I one had a colleague who explained version control very elegantly.
‘copy and paste is the one true evil.’ - colleague/friend
To be honest, I use this all the time when I try to explain the usefulness of version control. When you copy and paste, you now have two completely separate datasets that know nothing about each other. When one is updated, the other falls behind and trying to keep them smartly in sync can become futile. With version control, we can checkout a copy, make changes, and commit them back to the remote repository. If updates need to be rolled back, we can easily revert them.
Why GIS Needs It
Technically, Esri has been using versioning in enterprise geodatabase solutions for some time now. It allows concurrent editing of a geodatabase, conflict management, and the ability to revert to a previous state.
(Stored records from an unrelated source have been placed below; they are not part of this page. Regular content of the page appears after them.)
Relaxed structures: Pa-3 CuS2(110) on P63/mmc Ta2AlC(0001)

3 cells of CuS2(110) on 17 of Ta2AlC(0001), with [1-10] along [5-4-10]; the film is strained by +0.9% and −2.5% in the plane and +1.2% along its normal. The learned potential PET-MAD placed the film on the substrate, for up to three pairs of terminations. DFT then relaxed up to 6 Å on each side of the interface, with the rest of the substrate held and the rest of the film rigid, and the same atoms of each slab alone.

The interface (34 Al, 34 C, 36 Cu, 72 S and 68 Ta atoms), relaxed in r2SCAN+rVV10:
244
Lattice="-1.5339 7.9705 0 -16.8732 -2.6568 0 0 0 40.32" pbc="T T F"
Al -16.873 -0.891 7.452
Al -13.805 -0.891 7.452
Al -10.737 -0.891 7.452
Al -7.669 -0.891 7.452
Al -15.339 1.766 7.452
Al -12.271 1.766 7.452
Al -9.203 1.766 7.452
Al -6.135 1.766 7.452
Al -3.067 1.766 7.452
Al -16.873 4.423 7.452
Al -13.805 4.423 7.452
Al -10.737 4.423 7.452
Al -7.669 4.423 7.452
Al -4.601 4.423 7.452
Al -1.534 4.423 7.452
Al -6.135 7.08 7.452
Al -3.068 7.08 7.452
Ta -15.341 -1.77 9.677
Ta -12.273 -1.77 9.677
Ta -16.875 0.887 9.677
Ta -13.807 0.887 9.677
Ta -10.739 0.887 9.677
Ta -7.671 0.887 9.677
Ta -4.603 0.887 9.677
Ta -1.535 0.887 9.677
Ta -15.341 3.543 9.677
Ta -12.273 3.543 9.677
Ta -9.205 3.543 9.677
Ta -6.137 3.543 9.677
Ta -3.069 3.543 9.677
Ta -10.739 6.2 9.677
Ta -7.671 6.2 9.677
Ta -4.603 6.2 9.677
Ta -1.535 6.2 9.677
C -15.339 0 10.929
C -12.271 0 10.929
C -9.203 0 10.929
C -6.135 0 10.929
C -3.067 0 10.929
C 0.001 0 10.929
C -16.872 2.657 10.929
C -13.805 2.657 10.929
C -10.737 2.657 10.929
C -7.669 2.657 10.929
C -4.601 2.657 10.929
C -1.533 2.657 10.929
C -15.339 5.314 10.929
C -12.271 5.314 10.929
C -9.203 5.314 10.929
C -6.135 5.314 10.929
C -3.067 5.314 10.929
Ta -16.873 -0.886 12.197
Ta -13.805 -0.886 12.197
Ta -10.738 -0.886 12.197
Ta -7.67 -0.886 12.197
Ta -15.339 1.771 12.197
Ta -12.271 1.771 12.197
Ta -9.204 1.771 12.197
Ta -6.136 1.771 12.197
Ta -3.068 1.771 12.197
Ta -16.873 4.428 12.197
Ta -13.805 4.428 12.197
Ta -10.738 4.428 12.197
Ta -7.67 4.428 12.197
Ta -4.602 4.428 12.197
Ta -1.534 4.428 12.197
Ta -6.136 7.085 12.197
Ta -3.068 7.085 12.197
Al -15.339 -1.771 14.416
Al -12.271 -1.771 14.416
Al -16.873 0.886 14.416
Al -13.805 0.886 14.416
Al -10.738 0.886 14.416
Al -7.67 0.886 14.416
Al -4.602 0.886 14.416
Al -1.534 0.886 14.416
Al -15.339 3.542 14.416
Al -12.271 3.542 14.416
Al -9.204 3.542 14.416
Al -6.136 3.542 14.416
Al -3.068 3.542 14.416
Al -10.738 6.199 14.416
Al -7.67 6.199 14.416
Al -4.602 6.199 14.416
Al -1.534 6.199 14.416
Ta -16.867 -0.883 16.627
Ta -13.801 -0.881 16.632
Ta -15.354 1.781 16.625
Ta -12.26 1.779 16.636
Ta -16.875 4.428 16.638
Ta -13.802 4.43 16.646
Ta -1.539 4.437 16.644
Ta -10.722 -0.889 16.674
Ta -7.688 -0.888 16.65
Ta -6.127 1.749 16.69
Ta -9.208 1.774 16.664
Ta -3.098 1.758 16.658
Ta -10.733 4.44 16.655
Ta -7.684 4.406 16.655
Ta -4.598 4.419 16.658
Ta -6.119 7.083 16.68
Ta -3.066 7.076 16.652
C -1.51 2.679 17.837
C -16.843 -2.65 17.897
C -15.335 0.01 17.865
C -12.299 -0.017 17.881
C -9.209 0.01 17.931
C -6.117 -0.006 17.903
C -3.076 0.026 17.928
C -7.676 2.645 17.892
C -16.845 2.67 17.89
C -13.842 2.663 17.859
C -10.736 2.673 17.897
C -15.362 5.31 17.858
C -12.295 5.299 17.925
C -9.196 5.324 17.903
C -6.124 5.265 17.876
C -3.054 5.311 17.94
C -4.599 2.624 17.953
Ta -13.809 0.936 19.06
Ta -10.78 0.871 19.131
Ta -7.665 0.87 19.138
Ta -1.517 0.901 19.06
Ta -12.293 3.517 19.092
Ta -6.138 3.536 19.121
Ta -3.056 3.501 19.112
Ta -7.649 6.188 19.054
Ta -4.607 6.2 19.133
Ta -1.491 6.214 19.118
Ta -12.305 -1.779 19.155
Ta -15.284 -1.74 19.153
Ta -16.869 0.912 19.245
Ta -9.219 3.521 19.168
Ta -15.334 3.599 19.223
Ta -10.729 6.181 19.175
Ta -4.635 0.84 19.368
S -7.476 -0.945 20.843
S -15.21 0.061 20.834
S -9.209 1.777 20.846
S -1.588 2.573 20.8
S -3.128 7.196 20.837
S -10.844 -0.84 20.893
S -16.821 2.686 20.948
S -10.835 4.385 20.885
S -4.666 4.393 20.875
S -15.339 5.355 20.988
Cu -7.466 4.638 21.251
Cu -13.34 4.254 21.477
Cu -12.466 0.559 21.646
S -4.367 0.951 21.662
Cu -6.544 1.445 21.743
Cu -1.65 6.176 22.14
S -13.232 2.413 22.763
Cu -0.926 2.537 22.888
S -7.682 3.161 22.922
S -15.61 0.036 22.962
S -2.281 4.298 23.229
S -12.573 -0.778 23.71
S -12.629 5.749 23.696
S -7.152 6.554 23.728
S -7.08 0.039 23.759
Cu -3.672 -0.204 23.869
S -18.27 4.887 23.906
Cu -14.699 -1.833 24.04
S -1.543 0.792 23.998
Cu -9.082 -1.118 24.146
Cu -15.366 2.07 24.061
Cu -9.72 3.023 24.056
Cu -4.274 3.937 24.187
S -11.944 2.601 24.404
S -6.417 3.461 24.554
S -0.942 4.456 24.803
S -15.284 4.193 25.027
S -9.593 5.055 25.101
S -4.06 6.019 25.089
Cu -12.243 0.558 25.759
Cu -6.669 1.371 25.818
Cu -13.016 4.536 25.816
S -9.938 0.073 25.921
S -4.363 0.92 25.879
S -8.996 1.875 25.936
Cu -1.069 2.292 25.941
Cu -7.392 5.398 25.883
S -15.536 -0.783 25.989
S -14.593 1.024 25.985
S -3.443 2.725 25.976
Cu -1.789 6.33 25.978
S -16.425 3.973 26.731
S -10.8 4.858 26.731
S -5.176 5.744 26.731
S -12.463 -1.563 27.161
S -6.838 -0.677 27.161
S -1.214 0.209 27.161
Cu -14.701 -1.894 27.95
Cu -9.077 -1.008 27.95
Cu -3.452 -0.122 27.95
Cu -15.466 2.07 27.918
Cu -9.841 2.955 27.918
Cu -4.217 3.841 27.918
S -11.95 1.79 27.969
S -6.326 2.675 27.969
S -13.364 3.245 27.967
S -0.701 3.561 27.969
S -7.739 4.131 27.967
S -2.115 5.016 27.967
S -16.93 -2.243 28.806
S -11.306 -1.358 28.806
S -5.681 -0.472 28.806
S -14.515 0.207 29.149
S -8.89 1.093 29.149
S -3.266 1.979 29.149
S -16.284 3.149 29.905
S -10.66 4.035 29.905
S -15.356 4.943 29.931
S -5.035 4.92 29.905
S -9.732 5.828 29.931
S -4.107 6.714 29.931
Cu -13.005 4.509 30.037
Cu -7.381 5.394 30.037
Cu -1.756 6.28 30.037
Cu -12.355 0.558 30.059
Cu -6.731 1.444 30.059
Cu -1.106 2.329 30.059
S -15.718 0.021 30.794
S -10.094 0.907 30.794
S -4.469 1.792 30.794
S -13.2 2.487 31.428
S -7.575 3.373 31.428
S -1.951 4.258 31.428
Cu -14.747 -1.844 31.603
Cu -9.123 -0.959 31.603
Cu -3.498 -0.073 31.603
Cu -15.527 2.054 31.766
Cu -9.903 2.939 31.766
Cu -4.278 3.825 31.766
S -18.275 4.976 32.03
S -12.65 5.862 32.03
S -7.026 6.748 32.03
S -12.672 -0.813 32.056
S -7.048 0.072 32.056
S -1.423 0.958 32.056
S -17.479 1.878 32.93
S -11.855 2.764 32.93
S -6.23 3.649 32.93

The strained slab of Pa-3 CuS2(110) alone (36 Cu and 72 S atoms), relaxed in r2SCAN+rVV10:
108
Lattice="-1.5339 7.9705 0 -16.8732 -2.6568 0 0 0 25.6" pbc="T T F"
S -14.317 0.116 6.793
S -8.692 1.002 6.793
S -3.068 1.888 6.793
S -16.397 3.209 7.674
S -10.772 4.096 7.674
S -15.334 4.931 7.723
S -5.148 4.982 7.675
S -9.71 5.817 7.723
S -4.085 6.703 7.723
Cu -12.394 0.537 7.927
Cu -6.77 1.423 7.927
Cu -1.145 2.309 7.927
Cu -13.063 4.446 8.099
Cu -7.438 5.332 8.099
Cu -1.814 6.217 8.099
S -15.66 -0.076 8.306
S -10.036 0.81 8.306
S -4.411 1.696 8.305
S -13.315 2.36 8.937
S -7.691 3.246 8.937
S -2.067 4.131 8.936
Cu -14.701 -1.891 9.705
Cu -9.076 -1.005 9.705
Cu -3.452 -0.119 9.705
Cu -15.575 2.037 9.684
Cu -9.951 2.923 9.684
Cu -4.327 3.809 9.684
S -12.639 -0.737 9.825
S -7.015 0.149 9.825
S -1.391 1.035 9.825
S -18.31 4.969 9.807
S -12.685 5.854 9.807
S -7.061 6.74 9.807
S -12.124 2.599 10.576
S -6.5 3.485 10.576
S -0.875 4.37 10.576
S -15.309 4.16 10.934
S -9.685 5.046 10.934
S -4.06 5.931 10.934
S -15.539 -0.826 11.76
S -9.915 0.06 11.76
Cu -12.314 0.533 11.813
S -4.29 0.945 11.76
S -14.717 1.015 11.751
Cu -6.69 1.419 11.813
S -9.093 1.901 11.751
Cu -1.065 2.304 11.813
S -3.469 2.786 11.751
Cu -13.056 4.513 11.802
Cu -7.432 5.399 11.802
Cu -1.807 6.284 11.802
S -16.45 3.975 12.601
S -10.826 4.86 12.601
S -5.202 5.746 12.601
S -12.488 -1.56 13.031
S -6.864 -0.675 13.031
S -1.239 0.211 13.031
Cu -14.727 -1.892 13.819
Cu -9.102 -1.006 13.819
Cu -3.478 -0.12 13.819
S -11.976 1.792 13.838
Cu -15.491 2.072 13.788
S -6.351 2.677 13.838
Cu -9.867 2.957 13.788
S -13.389 3.247 13.837
S -0.727 3.563 13.838
Cu -4.242 3.843 13.788
S -7.765 4.133 13.837
S -2.14 5.018 13.837
S -11.331 -1.356 14.676
S -5.707 -0.47 14.676
S -0.083 0.416 14.676
S -14.54 0.21 15.019
S -8.916 1.095 15.019
S -3.291 1.981 15.019
S -16.31 3.151 15.775
S -10.685 4.037 15.775
S -15.382 4.945 15.801
S -5.061 4.922 15.775
S -9.757 5.83 15.801
S -4.133 6.716 15.801
Cu -12.381 0.56 15.929
Cu -6.756 1.446 15.929
Cu -1.132 2.331 15.929
Cu -13.031 4.511 15.907
Cu -7.406 5.396 15.907
Cu -1.782 6.282 15.907
S -15.744 0.023 16.664
S -10.119 0.909 16.664
S -4.495 1.795 16.664
S -13.225 2.489 17.298
S -7.601 3.375 17.298
S -1.976 4.26 17.298
Cu -14.773 -1.842 17.473
Cu -9.148 -0.957 17.473
Cu -3.524 -0.071 17.473
Cu -15.552 2.056 17.636
Cu -9.928 2.942 17.636
Cu -4.304 3.827 17.636
S -12.697 -0.811 17.926
S -7.073 0.075 17.926
S -1.449 0.96 17.926
S -18.3 4.979 17.9
S -12.676 5.864 17.9
S -7.052 6.75 17.9
S -17.505 1.88 18.8
S -11.88 2.766 18.8
S -6.256 3.651 18.8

However, it requires complex setup and the need to be in the Esri environment.
I’ll be the first to admit my working project folders usually have about 10+ versions of the same dataset. GIS analysts are always worried about needing to revert their edits or make a backup in the event of bad edits. When I worked for the City of Charleston, most of my work was with the planning department. My ‘final changes’ were never actually final and I would gulp when I heard the phrase “let’s go back to the version we used for the last city council meeting…”. If your like me, you have a folder that looks like this:
bike_route_01152014.shp bike_route_01202014.shp bike_route_proposal1.shp bike_route_final.shp bike_route_final2.shp bike_route_final_for_real.shp
This is a one simple example of why we need version control… badly.
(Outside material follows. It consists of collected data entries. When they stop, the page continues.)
Relaxed structures: C2/c GdNbO4(010) on R-3m Bi2Te2S(0001)

3 cells of GdNbO4(010) on 5 of Bi2Te2S(0001), with [102] along [10-10]; the film is strained by +1.2% and −4.4% in the plane and +1.6% along its normal. The learned potential PET-MAD placed the film on the substrate, for up to three pairs of terminations. DFT then relaxed up to 6 Å on each side of the interface, with the rest of the substrate held and the rest of the film rigid, and the same atoms of each slab alone.

The interface (30 Bi, 24 Gd, 24 Nb, 96 O, 15 S and 30 Te atoms), relaxed in r2SCAN+rVV10:
219
Lattice="0 7.3771 0 -10.648 -3.6886 0 0 0 64.8" pbc="T T F"
Te -10.642 -3.686 6.787
Te -8.512 0.003 6.787
Te -4.253 0.003 6.787
Te -6.383 3.692 6.787
Te -2.124 3.692 6.787
Bi -8.513 -2.454 8.559
Bi -10.643 1.235 8.559
Bi -6.384 1.235 8.559
Bi -2.124 1.235 8.559
Bi -4.254 4.924 8.559
S -10.643 -1.227 10.301
S -6.384 -1.227 10.301
S -8.514 2.462 10.301
S -4.254 2.462 10.301
S -2.125 6.15 10.301
Bi -8.518 0 12.025
Bi -4.259 0 12.025
Bi 0 0 12.025
Bi -6.389 3.689 12.025
Bi -2.13 3.689 12.025
Te -8.518 -2.459 13.802
Te -6.389 1.229 13.802
Te -2.13 1.23 13.802
Te -4.259 4.918 13.802
Te 0 4.918 13.802
Te -6.389 -1.23 16.982
Te -8.518 2.459 16.982
Te -4.259 2.459 16.982
Te 0 2.459 16.982
Te -2.13 6.148 16.982
Bi -8.518 0 18.759
Bi -4.259 0 18.759
Bi 0 0 18.759
Bi -6.389 3.689 18.759
Bi -2.13 3.689 18.759
S -8.518 -2.459 20.489
S -6.389 1.229 20.489
S -2.13 1.23 20.489
S -4.259 4.918 20.489
S 0 4.918 20.489
Bi -6.389 -1.23 22.219
Bi -8.518 2.459 22.219
Bi -4.259 2.459 22.219
Bi 0 2.459 22.219
Bi -2.13 6.148 22.219
Te -8.518 0 23.996
Te -4.259 0 23.996
Te 0 0 23.996
Te -6.389 3.689 23.996
Te -2.13 3.689 23.996
Te -8.518 -2.459 27.175
Te -6.389 1.229 27.175
Te -2.13 1.23 27.175
Te -4.259 4.918 27.175
Te 0 4.918 27.175
Bi -6.389 -1.23 28.953
Bi -8.518 2.459 28.953
Bi -4.259 2.459 28.953
Bi 0 2.459 28.953
Bi -2.13 6.148 28.953
S -4.248 -0.06 30.688
S -8.531 -0.002 30.655
S -6.4 3.717 30.686
S -2.11 3.701 30.695
S -0.002 7.372 30.663
Bi -8.507 -2.489 32.382
Bi -6.394 1.207 32.422
Bi -2.122 1.203 32.444
Bi -4.26 4.891 32.412
Bi -0.011 4.887 32.395
Te -6.405 -1.249 34.145
Te -4.27 2.387 34.194
Te -8.483 2.47 34.171
Te -0.016 2.467 34.184
Te -2.112 6.117 34.172
O -9.943 -3.199 36.748
O -9.319 0.64 36.755
O -6.388 0.566 36.761
O -2.223 0.703 36.755
O -2.847 4.153 36.753
O -5.776 4.288 36.751
Gd -4.303 0.604 37.666
Gd -7.861 4.247 37.663
Gd -0.76 4.251 37.657
Nb -7.857 0.581 37.841
Nb -0.758 0.579 37.833
Nb -4.309 4.257 37.836
O -4.177 -1.391 38.657
O -7.976 -1.145 38.673
O -7.743 2.291 38.709
O -0.618 2.291 38.692
O -4.432 2.553 38.716
O -0.903 6.233 38.664
O -5.935 0.4 39.444
O -9.782 0.752 39.444
O -2.677 0.757 39.447
O -9.491 4.084 39.441
O -2.384 4.085 39.445
O -6.228 4.441 39.44
Nb -6.084 -1.268 40.32
Nb -9.626 2.417 40.326
Nb -2.535 2.422 40.333
Gd -9.634 -1.271 40.493
Gd -6.081 2.421 40.501
Gd -2.531 6.109 40.487
O -4.618 -1.55 41.417
O -7.545 -0.989 41.423
O -8.17 2.143 41.436
O -1.069 2.142 41.431
O -3.995 2.697 41.439
O -0.447 6.389 41.42
O -9.345 -2.799 42.302
O -9.918 0.262 42.302
O -2.819 0.262 42.302
O -5.796 0.889 42.302
O -6.368 3.95 42.302
O -2.247 4.578 42.302
Gd -7.857 0.575 43.238
Gd -0.758 0.575 43.238
Gd -4.307 4.264 43.238
Nb -4.308 0.575 43.373
Nb -7.857 4.264 43.373
Nb -0.758 4.263 43.373
O -7.654 -1.481 44.286
O -4.512 -1.058 44.286
O -4.104 2.207 44.286
O -8.062 2.631 44.286
O -0.963 2.631 44.286
O -0.555 5.896 44.286
O -9.835 -2.901 45.028
O -9.428 0.362 45.032
O -2.329 0.362 45.032
O -6.286 0.787 45.028
O -5.878 4.051 45.032
O -2.736 4.476 45.028
Nb -9.633 -1.27 45.945
Nb -6.083 2.419 45.945
Nb -2.534 6.107 45.945
Gd -6.083 -1.268 46.078
Gd -9.633 2.42 46.078
Gd -2.534 2.42 46.078
O -8.142 -1.585 47.012
O -4.024 -0.952 47.012
O -4.593 2.103 47.012
O -7.573 2.736 47.012
O -0.475 2.736 47.012
O -1.044 5.792 47.012
O -9.918 -3.427 47.898
O -6.368 0.262 47.898
O -9.345 0.889 47.898
O -2.247 0.889 47.898
O -2.819 3.95 47.898
O -5.796 4.578 47.898
Gd -4.307 0.575 48.834
Gd -7.857 4.264 48.834
Gd -0.758 4.264 48.834
Nb -7.857 0.575 48.969
Nb -0.758 0.575 48.969
Nb -4.308 4.263 48.969
O -8.062 -1.058 49.882
O -7.654 2.207 49.882
O -0.555 2.207 49.882
O -4.512 2.631 49.882
O -4.104 5.896 49.882
O -0.963 6.319 49.882
O -5.878 0.362 50.627
O -9.835 0.787 50.623
O -2.736 0.787 50.623
O -9.428 4.051 50.627
O -2.329 4.051 50.627
O -6.286 4.476 50.623
Nb -6.083 -1.27 51.54
Nb -9.633 2.419 51.54
Nb -2.534 2.419 51.54
Gd -9.633 -1.268 51.673
Gd -6.083 2.42 51.673
Gd -2.534 6.109 51.673
O -4.593 -1.585 52.608
O -7.573 -0.952 52.608
O -8.142 2.103 52.608
O -1.044 2.103 52.608
O -4.024 2.736 52.608
O -0.475 6.425 52.608
O -9.337 -2.815 53.462
O -9.929 0.279 53.461
O -2.83 0.279 53.461
O -5.788 0.873 53.462
O -6.379 3.967 53.461
O -2.239 4.562 53.462
Gd -7.858 0.576 54.393
Gd -0.759 0.576 54.393
Gd -4.309 4.265 54.393
Nb -4.309 0.576 54.539
Nb -7.858 4.264 54.539
Nb -0.759 4.264 54.539
O -7.689 -1.445 55.412
O -4.486 -1.093 55.41
O -4.139 2.244 55.412
O -8.035 2.596 55.41
O -0.937 2.596 55.41
O -0.59 5.932 55.412
O -9.774 -2.962 56.2
O -9.501 0.43 56.198
O -2.403 0.43 56.198
O -6.225 0.727 56.2
O -5.952 4.119 56.198
O -2.675 4.415 56.2
Nb -9.638 -1.266 57.082
Gd -6.09 -1.266 57.13
Gd -9.64 2.422 57.13
Nb -6.089 2.423 57.082
Gd -2.541 2.422 57.13
Nb -2.539 6.111 57.082
O -8.131 -1.33 58.117
O -4.049 -1.201 58.114
O -4.582 2.359 58.117
O -7.598 2.488 58.114
O -0.5 2.488 58.114
O -1.032 6.047 58.117

The strained slab of C2/c GdNbO4(010) alone (24 Gd, 24 Nb and 96 O atoms), relaxed in r2SCAN+rVV10:
144
Lattice="0 7.3771 0 -10.648 -3.6886 0 0 0 34.56" pbc="T T F"
O -9.924 -3.186 6.561
O -6.374 0.502 6.561
O -9.329 0.642 6.561
O -2.23 0.642 6.561
O -2.825 4.191 6.561
O -5.78 4.331 6.561
Gd -4.302 0.572 7.508
Gd -7.852 4.26 7.508
Gd -0.753 4.26 7.508
Nb -7.852 0.572 7.627
Nb -0.753 0.572 7.627
Nb -4.302 4.261 7.627
O -4.17 -1.413 8.502
O -7.984 -1.132 8.501
O -7.719 2.275 8.502
O -0.621 2.275 8.502
O -4.434 2.557 8.501
O -0.885 6.245 8.501
O -5.916 0.391 9.274
O -9.787 0.752 9.274
O -2.688 0.752 9.274
O -9.465 4.08 9.274
O -2.367 4.08 9.274
O -6.237 4.441 9.274
Nb -6.076 -1.273 10.155
Nb -9.625 2.416 10.155
Nb -2.526 2.416 10.155
Gd -9.625 -1.273 10.315
Gd -6.076 2.416 10.315
Gd -2.527 6.104 10.315
O -4.611 -1.552 11.254
O -7.541 -0.993 11.253
O -8.16 2.137 11.254
O -1.062 2.136 11.254
O -3.992 2.696 11.253
O -0.443 6.384 11.253
O -9.339 -2.803 12.127
O -9.912 0.258 12.127
O -2.813 0.258 12.127
O -5.79 0.886 12.127
O -6.362 3.946 12.127
O -2.24 4.574 12.127
Gd -7.851 0.572 13.063
Gd -0.752 0.572 13.063
Gd -4.301 4.26 13.063
Nb -4.301 0.571 13.198
Nb -7.851 4.26 13.198
Nb -0.752 4.26 13.198
O -7.648 -1.485 14.111
O -4.506 -1.062 14.111
O -4.098 2.203 14.111
O -8.055 2.627 14.111
O -0.957 2.627 14.111
O -0.549 5.892 14.111
O -9.829 -2.905 14.853
O -9.421 0.358 14.856
O -2.323 0.358 14.856
O -6.28 0.784 14.853
O -5.872 4.047 14.856
O -2.73 4.472 14.853
Nb -9.627 -1.274 15.769
Nb -6.077 2.415 15.769
Nb -2.528 6.104 15.769
Gd -6.077 -1.272 15.902
Gd -9.627 2.417 15.902
Gd -2.528 2.417 15.902
O -8.136 -1.589 16.837
O -4.018 -0.956 16.837
O -4.587 2.1 16.837
O -7.567 2.732 16.837
O -0.469 2.732 16.837
O -1.038 5.788 16.837
O -9.912 -3.431 17.723
O -6.362 0.258 17.723
O -9.339 0.886 17.723
O -2.24 0.885 17.723
O -2.813 3.947 17.723
O -5.79 4.574 17.723
Gd -4.301 0.572 18.658
Gd -7.851 4.26 18.658
Gd -0.752 4.26 18.658
Nb -7.851 0.571 18.794
Nb -0.752 0.571 18.794
Nb -4.301 4.26 18.794
O -8.055 -1.062 19.707
O -7.648 2.203 19.707
O -0.549 2.203 19.707
O -4.506 2.627 19.707
O -4.098 5.892 19.707
O -0.957 6.316 19.707
O -9.829 0.784 20.448
O -2.73 0.784 20.448
O -6.28 4.472 20.448
O -5.872 0.358 20.452
O -9.421 4.047 20.452
O -2.323 4.047 20.452
Nb -6.077 -1.274 21.365
Nb -9.627 2.415 21.365
Nb -2.528 2.415 21.365
Gd -9.627 -1.272 21.498
Gd -6.077 2.417 21.498
Gd -2.528 6.105 21.498
O -4.587 -1.589 22.433
O -7.567 -0.956 22.432
O -8.136 2.1 22.433
O -1.038 2.1 22.433
O -4.018 2.732 22.432
O -0.469 6.421 22.432
O -9.331 -2.819 23.287
O -9.923 0.275 23.286
O -2.824 0.275 23.286
O -5.782 0.869 23.287
O -6.373 3.964 23.286
O -2.233 4.558 23.287
Gd -7.852 0.573 24.218
Gd -0.753 0.573 24.218
Gd -4.302 4.261 24.218
Nb -4.303 0.572 24.364
Nb -7.852 4.26 24.364
Nb -0.753 4.26 24.364
O -7.682 -1.448 25.236
O -4.48 -1.097 25.235
O -4.133 2.24 25.236
O -8.029 2.592 25.235
O -0.931 2.592 25.235
O -0.584 5.929 25.236
O -9.768 -2.965 26.025
O -9.495 0.426 26.023
O -2.397 0.426 26.023
O -6.219 0.723 26.025
O -5.946 4.115 26.023
O -2.669 4.412 26.025
Nb -9.632 -1.27 26.906
Nb -6.083 2.419 26.906
Nb -2.533 6.107 26.906
Gd -6.084 -1.27 26.955
Gd -9.634 2.419 26.955
Gd -2.535 2.418 26.955
O -8.125 -1.334 27.941
O -4.043 -1.204 27.939
O -4.575 2.355 27.941
O -7.592 2.484 27.939
O -0.494 2.484 27.939
O -1.026 6.043 27.941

Another reason is making sure your team is always working with the latest data. Even if everybody is working on a local clone of a spatial dataset, they could run a quick pull command at anytime and retrieve the most up to date data.
Why Not Just Use Git?
Current version control systems like git work great for text. The flawlessly track what text was added or removed, and this provides the information we need to understand changes. Spatial data is binary, and although current systems will track the changes, it doesn’t provide us with much insight into what changed. If we wanted to understand what changes were made in our latest commit, we would only see that a bunch of 1’s and 0’s changed… not much help. What we need to see is how many features were added, modified, or removed and on which dataset.
GeoGig (previouly GeoGit) is a distributed version control system (DVCS) for geospatial data. The ‘distributed’ term is important and follows closer to the architecture of Git than SVN (google git vs svn for more info). The software is open source, and currently maintained by the Eclipse Foundation and formerly maintained by BoundlessGeo. A disclaimer on the GeoGig site states that is in ‘development’ and considered unstable. In my short experience with the software, it worked great, but I would not yet use this in a full production environment.
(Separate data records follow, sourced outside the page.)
Relaxed structures: ScAl3

In ScAl3, every Al atom was replaced by Mg, Ga, Pd or In. Each began in the structure of ScAl3, and the atoms and the lattice relaxed within its symmetry.

ScAl3 (Pm-3m), relaxed in r2SCAN+SOC (VASP):
{"group": "Pm-3m", "cell": {"a": 4.086}, "sites": [["Al", "3c", 0, 0.5, 0.5], ["Sc", "1a", 0, 0, 0]]}

ScMg3 (Pm-3m), relaxed in PBE (GPAW):
{"group": "Pm-3m", "cell": {"a": 4.511}, "sites": [["Mg", "3c", 0, 0.5, 0.5], ["Sc", "1a", 0, 0, 0]]}

ScIn3 (Pm-3m), relaxed in r2SCAN+SOC (VASP):
{"group": "Pm-3m", "cell": {"a": 4.495}, "sites": [["In", "3c", 0, 0.5, 0.5], ["Sc", "1a", 0, 0, 0]]}

ScPd3 (Pm-3m), held on the lattice of ScAl3, relaxed in PBEsol (VASP):
{"group": "Pm-3m", "cell": {"a": 4.074}, "sites": [["Pd", "3c", 0, 0.5, 0.5], ["Sc", "1a", 0, 0, 0]]}

ScPd3 (Pm-3m), held on the lattice of ScAl3, relaxed in PBE (GPAW):
{"group": "Pm-3m", "cell": {"a": 4.106}, "sites": [["Pd", "3c", 0, 0.5, 0.5], ["Sc", "1a", 0, 0, 0]]}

I would love to see GeoGig developed to be stable enough to use as a reliable tool for spatial data version control.
GeoGig Sample Workflow
I would recommend following the Getting Started guide for downloading and getting up and running with GeoGig. The following workflow will demonstrate the following scenario:
You are working in a team environment editing bike routes. The shapefile needs to be accessible on your local computer for when you are editing in the field and taking work home. You also need to push your changes to a shared network drive and pull down changes that other editors are doing. I will assume you are working in a windows environment.
On your (S:) shared drive, initialize a GeoGig repository. This is where your master repo will live, and will act like a library for users to check out and back in their edits.
S:master_routes> geogig init
This will create a .geogig directory that will track all of your changes, among other things. You will need to import your bike_routes shapefile which can be anywhere. For this example I will assume it’s in the same folder as your newly created GeoGig repository. Think of this step as putting it into a warehouse.
S:master_routes> geogig shp import ./bike_routes.shp
Now that it is in the warehouse, you need add it to a loading dock - like location before committing it entirely. Only changes will be added, and in our initial case will be all of our existing features in bike_routes.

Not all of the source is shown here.